8 Replies to “Coloring Without Lineart • Following a DrawingWiffWaffles Tutorial”

  1. This came out really good! 😀 Love the concept too x3 Awesome job on stepping outside your comfort zone, that's not always easy 🙂

  2. Another great video! ❤️Can I suggest you make a sticky note with the simple word…"record" on it and leave it on your screen. Might remind you to hit record when coming back from a break, love you! 😘

  3. Beautiful artwork, and bravo for trying out new ways of creating art! When I first tried going to an art class, the teacher said we have to draw the still life with only the shapes, without any line… Cue a heck of a lot of confusion. Had no idea what on earth he meant. THIS makes way more sense.

  4. Another Ley video~~! <33

    This piece came out so pretty, the colors look really nice and the earthy tones are a cool change of pace. <3
    It was definitely really interesting to see a video like this put out by you, as when I think of your work, the line art is always what comes to mind first. Your inking style is so beautiful and the poses never look stiff and I'm honestly really inspired by it. <3
    Though after seeing this video I'm inspired to do something like this as well! :'D Beautiful work as always Ley!

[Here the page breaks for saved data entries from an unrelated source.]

Relaxed structures: BiTeS

Biaxial strain was applied to BiTeS in the (001) plane. Positive strain is tensile. Indices refer to the conventional cell of the ordered crystal (C2/m). The atoms and the rest of the lattice relaxed, so that the only stress is the imposed one.

BiTeS (C2/m), -2% biaxial strain in the (001) plane, relaxed in PBEsol (VASP):
{"group": "C2/m", "cell": {"a": 14.533, "b": 4.181, "c": 5.651, "beta": 92.59}, "sites": [["Bi", "4i", 0.1775, 0, 0.2549], ["S", "4i", 0.1888, 0, 0.7331], ["Te", "4i", 0.0204, 0.5, 0.2531]]}

BiTeS (C2/m), -1% biaxial strain in the (001) plane, relaxed in PBEsol (VASP):
{"group": "C2/m", "cell": {"a": 14.682, "b": 4.223, "c": 5.637, "beta": 92.36}, "sites": [["Bi", "4i", 0.1773, 0, 0.2546], ["S", "4i", 0.1913, 0, 0.7363], ["Te", "4i", 0.0216, 0.5, 0.2528]]}

BiTeS (C2/m), +1% biaxial strain in the (001) plane, relaxed in PBEsol (VASP):
{"group": "C2/m", "cell": {"a": 14.977, "b": 4.309, "c": 5.65, "beta": 95.2}, "sites": [["Bi", "4i", 0.175, 0, 0.2576], ["S", "4i", 0.1981, 0, 0.7291], ["Te", "4i", 0.0224, 0.5, 0.2562]]}

BiTeS (C2/m), +2% biaxial strain in the (001) plane, relaxed in PBEsol (VASP):
{"group": "C2/m", "cell": {"a": 15.122, "b": 4.351, "c": 5.672, "beta": 98.1}, "sites": [["Bi", "4i", 0.1724, 0, 0.2584], ["S", "4i", 0.2032, 0, 0.7248], ["Te", "4i", 0.0217, 0.5, 0.2591]]}

BiTeS (C2/m), +2% biaxial strain in the (001) plane, other dimensions held, relaxed in PBEsol (VASP):
{"group": "C2/m", "cell": {"a": 15.125, "b": 4.351, "c": 5.642, "beta": 93.67}, "sites": [["Bi", "4i", 0.1757, 0, 0.2596], ["S", "4i", 0.1996, 0, 0.7336], ["Te", "4i", 0.0241, 0.5, 0.2553]]}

  5. When I started doing watercolors, I abandoned my lineart-loving ways and tried my best to do everything with just the paint. But then inktober happened. And I remembered that I freakin love ink. =>.<= lineartless stuff looks so pretty, but it’s just not my way, I guess!

    Love the super duper greens you used. Mmmmmm.

  6. I love how it looks. I love that you're working outside your comfort zone. I think it is always important for an artist to work outside their comfort zone even if it isn't marketable.